_DIRECTIONS FOR THIS TASK_. Retype everything in the entries that follow, exactly as shown.

=== Section Start ===

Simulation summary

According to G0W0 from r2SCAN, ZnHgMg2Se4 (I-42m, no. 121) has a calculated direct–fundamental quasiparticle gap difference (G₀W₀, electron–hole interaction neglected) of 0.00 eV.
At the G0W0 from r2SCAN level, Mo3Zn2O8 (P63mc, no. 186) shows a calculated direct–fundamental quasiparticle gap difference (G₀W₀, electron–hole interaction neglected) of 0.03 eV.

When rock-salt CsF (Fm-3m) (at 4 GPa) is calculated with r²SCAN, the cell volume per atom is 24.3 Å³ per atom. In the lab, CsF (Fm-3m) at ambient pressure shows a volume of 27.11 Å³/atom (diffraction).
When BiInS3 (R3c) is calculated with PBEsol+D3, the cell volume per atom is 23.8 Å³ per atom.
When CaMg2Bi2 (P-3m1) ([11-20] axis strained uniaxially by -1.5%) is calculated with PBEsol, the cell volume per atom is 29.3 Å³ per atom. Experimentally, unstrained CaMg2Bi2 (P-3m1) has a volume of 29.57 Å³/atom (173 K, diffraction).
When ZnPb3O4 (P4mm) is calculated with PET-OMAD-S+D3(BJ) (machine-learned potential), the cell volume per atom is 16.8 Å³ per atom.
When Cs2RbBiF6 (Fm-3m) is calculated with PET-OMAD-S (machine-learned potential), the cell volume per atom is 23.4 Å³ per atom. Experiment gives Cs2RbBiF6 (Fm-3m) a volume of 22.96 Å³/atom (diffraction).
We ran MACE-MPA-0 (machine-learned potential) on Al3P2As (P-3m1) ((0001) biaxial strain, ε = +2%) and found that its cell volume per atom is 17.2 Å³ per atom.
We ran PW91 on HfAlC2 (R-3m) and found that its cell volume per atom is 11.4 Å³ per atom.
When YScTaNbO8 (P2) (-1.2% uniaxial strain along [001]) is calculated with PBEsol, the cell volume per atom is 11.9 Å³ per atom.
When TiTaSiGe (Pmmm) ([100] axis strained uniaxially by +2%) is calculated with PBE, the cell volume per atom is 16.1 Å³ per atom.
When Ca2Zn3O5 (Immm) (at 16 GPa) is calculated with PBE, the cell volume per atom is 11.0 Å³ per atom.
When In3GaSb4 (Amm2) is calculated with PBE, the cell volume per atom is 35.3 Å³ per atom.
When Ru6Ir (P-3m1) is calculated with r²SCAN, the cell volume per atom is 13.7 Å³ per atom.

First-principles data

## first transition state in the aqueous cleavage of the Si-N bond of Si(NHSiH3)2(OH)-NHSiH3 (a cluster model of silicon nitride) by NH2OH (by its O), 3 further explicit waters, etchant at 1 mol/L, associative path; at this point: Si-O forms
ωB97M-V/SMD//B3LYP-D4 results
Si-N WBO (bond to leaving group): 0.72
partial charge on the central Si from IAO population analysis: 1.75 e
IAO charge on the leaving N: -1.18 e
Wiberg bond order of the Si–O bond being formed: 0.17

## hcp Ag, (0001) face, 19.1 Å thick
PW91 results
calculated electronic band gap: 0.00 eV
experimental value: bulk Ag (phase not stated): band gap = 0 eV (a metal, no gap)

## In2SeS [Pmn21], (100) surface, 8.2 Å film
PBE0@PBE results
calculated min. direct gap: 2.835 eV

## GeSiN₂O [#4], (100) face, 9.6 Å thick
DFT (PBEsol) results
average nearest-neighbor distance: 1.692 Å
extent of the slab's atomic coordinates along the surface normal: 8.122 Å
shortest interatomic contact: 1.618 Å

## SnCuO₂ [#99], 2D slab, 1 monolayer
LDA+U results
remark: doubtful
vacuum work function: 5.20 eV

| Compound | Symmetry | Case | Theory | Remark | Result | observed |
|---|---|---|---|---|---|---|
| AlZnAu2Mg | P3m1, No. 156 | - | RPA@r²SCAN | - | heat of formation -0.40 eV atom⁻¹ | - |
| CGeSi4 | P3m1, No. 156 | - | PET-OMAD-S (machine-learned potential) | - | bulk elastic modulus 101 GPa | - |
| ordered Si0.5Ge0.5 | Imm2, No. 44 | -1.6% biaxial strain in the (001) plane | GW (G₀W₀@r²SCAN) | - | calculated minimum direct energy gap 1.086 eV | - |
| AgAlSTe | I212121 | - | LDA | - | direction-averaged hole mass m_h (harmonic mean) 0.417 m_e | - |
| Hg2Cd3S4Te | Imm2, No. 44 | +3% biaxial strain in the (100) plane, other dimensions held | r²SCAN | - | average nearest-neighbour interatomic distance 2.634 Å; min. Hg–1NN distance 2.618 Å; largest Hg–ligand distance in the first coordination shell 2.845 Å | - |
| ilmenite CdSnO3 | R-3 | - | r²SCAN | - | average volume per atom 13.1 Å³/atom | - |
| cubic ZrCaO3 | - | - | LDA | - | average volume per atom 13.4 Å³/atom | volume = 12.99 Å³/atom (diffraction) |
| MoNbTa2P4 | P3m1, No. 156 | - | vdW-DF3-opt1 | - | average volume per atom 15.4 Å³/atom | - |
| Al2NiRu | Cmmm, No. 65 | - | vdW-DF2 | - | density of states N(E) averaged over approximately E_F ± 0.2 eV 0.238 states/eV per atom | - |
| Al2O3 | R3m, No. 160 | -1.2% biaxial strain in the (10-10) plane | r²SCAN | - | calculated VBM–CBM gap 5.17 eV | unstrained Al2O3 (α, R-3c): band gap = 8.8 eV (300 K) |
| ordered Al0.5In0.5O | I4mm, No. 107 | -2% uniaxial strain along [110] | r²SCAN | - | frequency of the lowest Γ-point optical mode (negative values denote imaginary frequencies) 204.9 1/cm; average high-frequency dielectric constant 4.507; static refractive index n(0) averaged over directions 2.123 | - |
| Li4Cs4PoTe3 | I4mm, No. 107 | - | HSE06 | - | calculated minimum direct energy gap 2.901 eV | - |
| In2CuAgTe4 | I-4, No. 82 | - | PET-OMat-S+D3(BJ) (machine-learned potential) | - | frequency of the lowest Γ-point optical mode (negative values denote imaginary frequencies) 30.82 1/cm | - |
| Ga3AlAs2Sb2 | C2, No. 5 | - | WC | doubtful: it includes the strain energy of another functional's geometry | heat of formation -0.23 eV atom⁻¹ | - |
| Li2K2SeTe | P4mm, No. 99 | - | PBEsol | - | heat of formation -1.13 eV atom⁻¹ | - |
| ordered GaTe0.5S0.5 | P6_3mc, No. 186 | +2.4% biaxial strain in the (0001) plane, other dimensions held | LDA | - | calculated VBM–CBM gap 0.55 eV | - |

=== Section End ===

_EXERCISE SOLUTION_.
Simulation summary

According to G0W0 from r2SCAN, ZnHgMg2Se4 (I-42m, no. 121) has a calculated direct–fundamental quasiparticle gap difference (G₀W₀, electron–hole interaction neglected) of 0.00 eV.
At the G0W0 from r2SCAN level, Mo3Zn2O8 (P63mc, no. 186) shows a calculated direct–fundamental quasiparticle gap difference (G₀W₀, electron–hole interaction neglected) of 0.03 eV.

When rock-salt CsF (Fm-3m) (at 4 GPa) is calculated with r²SCAN, the cell volume per atom is 24.3 Å³ per atom. In the lab, CsF (Fm-3m) at ambient pressure shows a volume of 27.11 Å³/atom (diffraction).
When BiInS3 (R3c) is calculated with PBEsol+D3, the cell volume per atom is 23.8 Å³ per atom.
When CaMg2Bi2 (P-3m1) ([11-20] axis strained uniaxially by -1.5%) is calculated with PBEsol, the cell volume per atom is 29.3 Å³ per atom. Experimentally, unstrained CaMg2Bi2 (P-3m1) has a volume of 29.57 Å³/atom (173 K, diffraction).
When ZnPb3O4 (P4mm) is calculated with PET-OMAD-S+D3(BJ) (machine-learned potential), the cell volume per atom is 16.8 Å³ per atom.
When Cs2RbBiF6 (Fm-3m) is calculated with PET-OMAD-S (machine-learned potential), the cell volume per atom is 23.4 Å³ per atom. Experiment gives Cs2RbBiF6 (Fm-3m) a volume of 22.96 Å³/atom (diffraction).
We ran MACE-MPA-0 (machine-learned potential) on Al3P2As (P-3m1) ((0001) biaxial strain, ε = +2%) and found that its cell volume per atom is 17.2 Å³ per atom.
We ran PW91 on HfAlC2 (R-3m) and found that its cell volume per atom is 11.4 Å³ per atom.
When YScTaNbO8 (P2) (-1.2% uniaxial strain along [001]) is calculated with PBEsol, the cell volume per atom is 11.9 Å³ per atom.
When TiTaSiGe (Pmmm) ([100] axis strained uniaxially by +2%) is calculated with PBE, the cell volume per atom is 16.1 Å³ per atom.
When Ca2Zn3O5 (Immm) (at 16 GPa) is calculated with PBE, the cell volume per atom is 11.0 Å³ per atom.
When In3GaSb4 (Amm2) is calculated with PBE, the cell volume per atom is 35.3 Å³ per atom.
When Ru6Ir (P-3m1) is calculated with r²SCAN, the cell volume per atom is 13.7 Å³ per atom.

First-principles data

## first transition state in the aqueous cleavage of the Si-N bond of Si(NHSiH3)2(OH)-NHSiH3 (a cluster model of silicon nitride) by NH2OH (by its O), 3 further explicit waters, etchant at 1 mol/L, associative path; at this point: Si-O forms
ωB97M-V/SMD//B3LYP-D4 results
Si-N WBO (bond to leaving group): 0.72
partial charge on the central Si from IAO population analysis: 1.75 e
IAO charge on the leaving N: -1.18 e
Wiberg bond order of the Si–O bond being formed: 0.17

## hcp Ag, (0001) face, 19.1 Å thick
PW91 results
calculated electronic band gap: 0.00 eV
experimental value: bulk Ag (phase not stated): band gap = 0 eV (a metal, no gap)

## In2SeS [Pmn21], (100) surface, 8.2 Å film
PBE0@PBE results
calculated min. direct gap: 2.835 eV

## GeSiN₂O [#4], (100) face, 9.6 Å thick
DFT (PBEsol) results
average nearest-neighbor distance: 1.692 Å
extent of the slab's atomic coordinates along the surface normal: 8.122 Å
shortest interatomic contact: 1.618 Å

## SnCuO₂ [#99], 2D slab, 1 monolayer
LDA+U results
remark: doubtful
vacuum work function: 5.20 eV

| Compound | Symmetry | Case | Theory | Remark | Result | observed |
|---|---|---|---|---|---|---|
| AlZnAu2Mg | P3m1, No. 156 | - | RPA@r²SCAN | - | heat of formation -0.40 eV atom⁻¹ | - |
| CGeSi4 | P3m1, No. 156 | - | PET-OMAD-S (machine-learned potential) | - | bulk elastic modulus 101 GPa | - |
| ordered Si0.5Ge0.5 | Imm2, No. 44 | -1.6% biaxial strain in the (001) plane | GW (G₀W₀@r²SCAN) | - | calculated minimum direct energy gap 1.086 eV | - |
| AgAlSTe | I212121 | - | LDA | - | direction-averaged hole mass m_h (harmonic mean) 0.417 m_e | - |
| Hg2Cd3S4Te | Imm2, No. 44 | +3% biaxial strain in the (100) plane, other dimensions held | r²SCAN | - | average nearest-neighbour interatomic distance 2.634 Å; min. Hg–1NN distance 2.618 Å; largest Hg–ligand distance in the first coordination shell 2.845 Å | - |
| ilmenite CdSnO3 | R-3 | - | r²SCAN | - | average volume per atom 13.1 Å³/atom | - |
| cubic ZrCaO3 | - | - | LDA | - | average volume per atom 13.4 Å³/atom | volume = 12.99 Å³/atom (diffraction) |
| MoNbTa2P4 | P3m1, No. 156 | - | vdW-DF3-opt1 | - | average volume per atom 15.4 Å³/atom | - |
| Al2NiRu | Cmmm, No. 65 | - | vdW-DF2 | - | density of states N(E) averaged over approximately E_F ± 0.2 eV 0.238 states/eV per atom | - |
| Al2O3 | R3m, No. 160 | -1.2% biaxial strain in the (10-10) plane | r²SCAN | - | calculated VBM–CBM gap 5.17 eV | unstrained Al2O3 (α, R-3c): band gap = 8.8 eV (300 K) |
| ordered Al0.5In0.5O | I4mm, No. 107 | -2% uniaxial strain along [110] | r²SCAN | - | frequency of the lowest Γ-point optical mode (negative values denote imaginary frequencies) 204.9 1/cm; average high-frequency dielectric constant 4.507; static refractive index n(0) averaged over directions 2.123 | - |
| Li4Cs4PoTe3 | I4mm, No. 107 | - | HSE06 | - | calculated minimum direct energy gap 2.901 eV | - |
| In2CuAgTe4 | I-4, No. 82 | - | PET-OMat-S+D3(BJ) (machine-learned potential) | - | frequency of the lowest Γ-point optical mode (negative values denote imaginary frequencies) 30.82 1/cm | - |
| Ga3AlAs2Sb2 | C2, No. 5 | - | WC | doubtful: it includes the strain energy of another functional's geometry | heat of formation -0.23 eV atom⁻¹ | - |
| Li2K2SeTe | P4mm, No. 99 | - | PBEsol | - | heat of formation -1.13 eV atom⁻¹ | - |
| ordered GaTe0.5S0.5 | P6_3mc, No. 186 | +2.4% biaxial strain in the (0001) plane, other dimensions held | LDA | - | calculated VBM–CBM gap 0.55 eV | - |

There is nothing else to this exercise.